I need to allocate an array with a malloc and I have to read some numbers from input. This is my code:

#include <stdio.h>
#include <stdlib.h>

void read(int **array, int *array_size)
{
    int *tmp;
    int i;
    scanf("%d", array_size);
    *array=malloc(*array_size*sizeof(int));
    tmp=malloc(*array_size*sizeof(int));
    for(i=0;i<*array_size;i++)
    {
        scanf("%d", &tmp[i]);
        array[i]=&tmp[i];
    }
}

//DO NOT EDIT main()
int main()
{
    int *array;
    int array_size,i;

    read(&array,&array_size);

    printf("Print array:\n");
    for(i=0;i<array_size;i++)
        printf("%d\n", array[i]);

    return 0;
}

It kinda works, but after displaying values it shows a stack smashing detected (I compiled it with GCC).
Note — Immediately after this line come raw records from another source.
Calculated properties

Q: What does B2GP-PLYP-D3(BJ)//ωB97X-D3(BJ) give for the gas-phase dissociative ionization e⁻ + ZrF4(OH2) → ZrF3(OH2)⁺ + F + 2 e⁻ (remark: not checked against measurements)?
A: The thermochemical threshold energy at 0 K is 12.98 eV.

Q: What does ωB97M-V//ωB97X-D3(BJ) give for gaseous RuMe(CO)2 (name: dicarbonyl(methyl)ruthenium)?
A: The change in the cation's energy on relaxing from the neutral's geometry is -1.59 eV and the change in the anion's energy on relaxing from the neutral's geometry is -0.19 eV.

Task: estimate the r²SCAN result for an O atom (bonded to 2 Ga; 2.50 Å from the defect) at interstitial H (charge -1; as H on metal; nearest metals In at 1.8 Å, In at 2.8 Å, Zn at 3.1 Å, Ga at 3.1 Å and Zn at 3.3 Å) in InGaZnO4 (amorphous, quench rate = 270 K/ps) (remark: such values missed their lab check; a learned potential made the glass; usually not the lowest form at this charge; the sign means little, as η is near 1).
Answer: quadrupole coupling C_Q of ¹⁷O -5.07 MHz and field-gradient asymmetry η 1

Q: What does RPBE//rev-vdW-DF2 give for SiI3OC(CH3)(CHC(CH3)(O))* on mixed Co/Si-terminated CoSi2(110) (remark: the same calculation in rev-vdW-DF2 missed its lab check; a lower, chelated state may have been missed)?
A: The adsorption energy (negative if bound) is 0.17 eV and the formation energy (against CH4(g), H2O(g), SiH4(g), HI(g) and H2(g)) is 4.60 eV.

Q: What does r2SCAN ΔSCF on r2SCAN+rVV10 geometries give for a Si atom (in C4H12N2Si; bonded to 2 N, and to O of the surface) of the adsorbed product of the step O-SiH(NMe2)2* + H → O-Si(NMe2)2* + H2 (earlier: SiH(NMe2)3 binds at O-H and loses NMe2 as HNMe2) on (101) surface of α-cristobalite SiO2 with a single-silanol density of 4.9 nm⁻² (coverage = 0.61/nm2) (remark: not checked against measurements; the product may have lower forms)?
A: The core-level Si 2p3/2 binding-energy shift (relative to Si bonded to H and 3 N in gaseous SiH(NMe2)3) is 0.77 eV, the initial-state part of the Si 2p3/2 shift (relative to Si bonded to H and 3 N in gaseous SiH(NMe2)3) is 1.60 eV and the final-state (screening) part of the Si 2p3/2 shift (relative to Si bonded to H and 3 N in gaseous SiH(NMe2)3) is -0.83 eV.

Task: estimate the r2SCAN-D4//ωB97X-D3(BJ) result for the gas-phase dissociative ionization e⁻ + Mo(EtCp)(CO)(NO) → Mo(EtCp)(CO) + NO⁺ + 2 e⁻ (remark: not checked against measurements).
Answer: thermochemical threshold energy at 0 K 13.33 eV

Task: estimate the r2SCAN+rVV10 result for a free-standing (011) film of 8 cation layers cut from polar orthorhombic (Pca21) HfO2 (polar axis c, with 3 HCl taken up on each face per 37 Å² cell) (remark: not checked against measurements; includes the effect of the field from its faces' net charge; it may have no barrier to the lower form; rough, as the bare film leaves this phase; only metastable).
Answer: energy change from the bare film (per HCl taken up, negative if favorable) -1.331 eV

Task: estimate the PBE0-D3(BJ)//ωB97X-D3(BJ) result for the removal of one fluorine atom from an isolated PbF2 molecule to leave PbF (remark: not checked against measurements).
Answer: bond dissociation energy at 0 K 4.33 eV

Q: What does optB88-vdW//rev-vdW-DF2 give for MoO(C6H6) adsorbed on the Mo(110) surface precovered with 10.7 × 10^14 O atoms/cm² (in-plane cell area 1.12 nm²) (remark: the same calculation in rev-vdW-DF2 missed its lab check on clean surfaces; the layer rearranges into a higher form than its reference, and a lower one may exist; the layer has a lower arrangement that the search missed; it binds differently on the clean surface)?
A: The change in adsorption energy from the clean surface (positive if weaker) is 0.98 eV.

Task: estimate the harmonic transition-state theory on rev-vdW-DF2 result for the elementary step CHC(CF)O* + * → CHC(C)O* + F* on Cu(111) (remark: this method missed its lab check on barriers).
Answer: log10 of the forward rate constant in s⁻¹ (200 °C) 3.9, log10 of the forward rate constant in s⁻¹ (300 °C) 5.6, log10 of the forward rate constant in s⁻¹ (400 °C) 6.8 and log10 of the backward rate constant in s⁻¹ (300 °C, per site at unit coverages) 5.6

Task: estimate the transition-state theory on r2SCAN+rVV10 result for one NO molecule in hydrogenated amorphous silicon carbonitride (a-SiCN:H, 21 at.% H, Si46N32C26H28 cell) (remark: not checked against measurements; the glass is a bond-switching model; the search can miss sites where the gas takes an electron or reacts; for the intact gas, which may also react with the glass; may be too low, as a cell with no path isn't counted; uncertain by an order of magnitude or more; a real film may be far more permeable; in some cells the gas reacts beyond the saddle).
Answer: log10 of the permeability in mol/(m s Pa) (dilute gas, 25 °C, median over 3 cells) -31.6, log10 of the permeability in mol/(m s Pa) (dilute gas, 200 °C, median over 3 cells) -25.7 and log10 of the permeability in mol/(m s Pa) (dilute gas, 400 °C, median over 3 cells) -22.7

Task: estimate the r2SCAN-D4/SMD//B3LYP-D4 with no outer waters result for the ligand substitution [Ni(H2O)6]²⁺ + C2H3N4⁻ ⇄ [Ni(C2H4N4)(OH)(H2O)4]⁺ + H2O in aqueous medium (ligand, in any protonation state: 3-amino-1,2,4-triazole) (remark: the same calculation in ωB97M-V/SMD missed its lab check; the method's mean absolute error on like measurements is 8.8 log units).
Answer: log10 of the binding constant at 25 °C 12.0

Q: What does DD-r2SCAN give for P on Al's site in wurtzite AlN [P63mc] (in its lowest form at each charge) (remark: not checked against measurements)?
A: The lowest principal value of the elastic dipole (positive if it expands the crystal) (charge -2, Fermi level at the valence band top) is 10.5 eV, the middle principal value of the elastic dipole (positive if it expands the crystal) (charge -2, Fermi level at the valence band top) is 13.4 eV and the highest principal value of the elastic dipole (positive if it expands the crystal) (charge -2, Fermi level at the valence band top) is 24.7 eV.

Q: What does transition-state theory with Eckart tunneling on PW6B95-D3(BJ)//ωB97X-D3(BJ) give for the gas-phase abstraction Pt(CH3)2(cod) + CH3 → Pt(CH2)(CH3)(cod) + CH4 (cod: 1,5-cyclooctadiene) (remark: not checked against measurements)?
A: The log10 of the rate constant in cm³ molecule⁻¹ s⁻¹ (100 °C, high-pressure limit) is -17.1, the log10 of the rate constant in cm³ molecule⁻¹ s⁻¹ (200 °C, high-pressure limit) is -16.4, the log10 of the rate constant in cm³ molecule⁻¹ s⁻¹ (300 °C, high-pressure limit) is -15.9 and the log10 of the rate constant in cm³ molecule⁻¹ s⁻¹ (400 °C, high-pressure limit) is -15.5.

Task: estimate the PBE0-D3(BJ)//ωB97X-D3(BJ) result for the gas-phase dissociative electron attachment e⁻ + RuCpEt(CO)2 → RuCp(CO)2 + C2H5⁻ (remark: not checked against measurements).
Answer: thermochemical threshold energy at 0 K 2.51 eV

Q: What does ωB97M-V//ωB97X-D3(BJ) give for the gas-phase dissociation V(SH)2⁺ → V(SH)⁺ + SH (remark: not checked against measurements)?
A: The dissociation energy at 0 K is 2.32 eV.

Task: estimate the HSE result for O vacancy in the vicinity of the a-InGaZnO4/a-SiO2 interface (model no. 2) (layer: amorphous SiO2, distance from interface 2: 1.8 Å, bonded atoms: 1 In + 1 Si) (remark: one site in one model).
Answer: net spin moment (charge state +2) 0.00 μB and shortest distance across the vacancy, Si-In (charge state +2) 4.81 Å

Task: estimate the r2SCAN-D4//ωB97X-D3(BJ) result for the gas-phase reaction Mo(MeCp)(CO)(NO) + Si(NH2)4 → MoH(NHSi(NH2)3)(MeCp)(CO)(NO) (second reactant: a molecular model of an amino group; surface modeled: silicon nitride) (remark: not checked against measurements).
Answer: reaction enthalpy at 298 K -78.2 kJ/mol

Task: estimate the ωB97X-D3(BJ) result for gaseous TiCpF3 (name: (cyclopentadienyl)trifluorotitanium).
Answer: zero-point energy 2.529 eV

Task: estimate the GGA-PBEsol result for the rutile modification of TiO2 ((101) film strained 25% of the way to the lattice of RhO2, space group P21/c, the ideal rutile cell's axes, single domain at 0 K and fixed strain) (remark: the same calculation in r2SCAN+rVV10 missed its lab check; a very soft mode makes the permittivity uncertain normal to the film; functionals disagree over twofold along one direction; its symmetry isn't settled; undoped rutile TiO2 comes out much too soft).
Answer: mean static permittivity 590, static permittivity normal to the film 950, static permittivity along a 408, static permittivity along b 336 and static permittivity along c 1030

Task: estimate the HSE06 on r2SCAN geometries result for a Ga atom (neighbours O at 1.85, 1.86 and 1.89 Å; nearest metal Ga at 2.99 Å; 1.91 Å from the defect) with the most spin in its sphere at an O vacancy (charge +1; the missing O was bonded to 3 Ga; nearest metals Ga at 1.9 Å, Ga at 2.0 Å, Ga at 2.5 Å, In at 3.2 Å and Ga at 3.3 Å) in amorphous InGaO_x (In/Ga = 1/2) (remark: not checked against measurements; a learned potential made the glass; it may ionize in a larger cell; this method's Ga and In couplings were 30 to 70% too small in two measured radicals; the isotropic part lacks core polarization; this form is never the stable one in HSE06).
Answer: isotropic ⁶⁹Ga hyperfine coupling 2835 MHz, principal ⁶⁹Ga hyperfine value (smallest in size) 2764 MHz, principal ⁶⁹Ga hyperfine value (middle in size) 2765 MHz and principal ⁶⁹Ga hyperfine value (largest in size) 2976 MHz

Task: estimate the a collision-limit estimate on ωB97M(2)//PBE0-D3(BJ) result for the gas-phase reaction AlCl2(OAc) → AlCl2 + OAc (remark: not checked against measurements).
Answer: log10 of an upper bound on the high-pressure rate constant in s⁻¹ (200 °C) -43.7, log10 of an upper bound on the high-pressure rate constant in s⁻¹ (300 °C) -32.7 and log10 of an upper bound on the high-pressure rate constant in s⁻¹ (400 °C) -24.9

Q: What does GGA-PBEsol give for Ni diffusion along the symmetrical [1-10] tilt boundary (Σ = 3, (111) boundary plane) in face-centred cubic Al (remark: the same calculation in r2SCAN missed its lab check)?
A: The activation energy including any defect formation (along [1-10]) is 1.39 eV, the activation energy including any defect formation (along [11-2]) is 1.39 eV, the activation energy in the easiest direction minus the bulk's is -0.24 eV and the activation energy in the easiest direction minus the bulk's, plus the segregation energy is -0.24 eV.

Q: What does r2SCAN+rVV10 give for the reaction [C5H13O2Si]* + Ru(tmm)(CO)3 → [C5H13O2Si]Ru(tmm)(CO)2* + CO (Ru(tmm)(CO)3 = tricarbonyl(trimethylenemethane)ruthenium) at a full inhibitor layer of trimethoxy(propyl)silane (bound by Si(nPr)(OMe)3 + H* → SiC5H13O2* + CH4O; 1.6 per nm²) on a-Ta2O5 (4.7 OH/nm²) (A = 1.27 nm² per cell) (remark: not checked against measurements; an unconfirmed saddle; one patch of a glass that a learned potential made; the slab has a lower form)?
A: The transition-state energy (relative to the separated reactants) is 1.21 eV and the activation barrier (from the adsorbed state) is 1.91 eV.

I thought the problem is that *array=malloc(*array_size*sizeof(int)) , but I can't figure out how to fix it. Is there another way to allocate this array without editing main()? Thank you.

The problem is that you're indexing the wrong array. You should be writing (*array)[i] , not array[i] :

void read(int **array, int *array_size)
{
    int *tmp;
    int i;
    scanf("%d", array_size);
    *array=malloc(*array_size*sizeof(int));
    tmp=malloc(*array_size*sizeof(int));
    for(i=0;i<*array_size;i++)
    {
        scanf("%d", &tmp[i]);
        (*array)[i]=tmp[i];
    }
}

Of course all this is very complicated - you don't need to actually have that tmp , nor do you need to malloc it. Instead you could very well do something like

void read(int **array, int *array_size) {
    int i, *pos;
    scanf("%d", array_size);
    *array = pos = malloc(*array_size * sizeof(int));
    for (i = 0; i < *array_size; i ++, pos ++) {
        scanf("%d", pos);
    }
}

That is we have the pointer pos to point to the current position in the array where we want to scanf the next integer. On each loop we increment the position.

Naturally, you'd want to check the return values of these scanf s and malloc ; and perhaps read should have a different prototype, such as

int *read(int *array_size);

so it could return the pointer to the array directly, or NULL on error.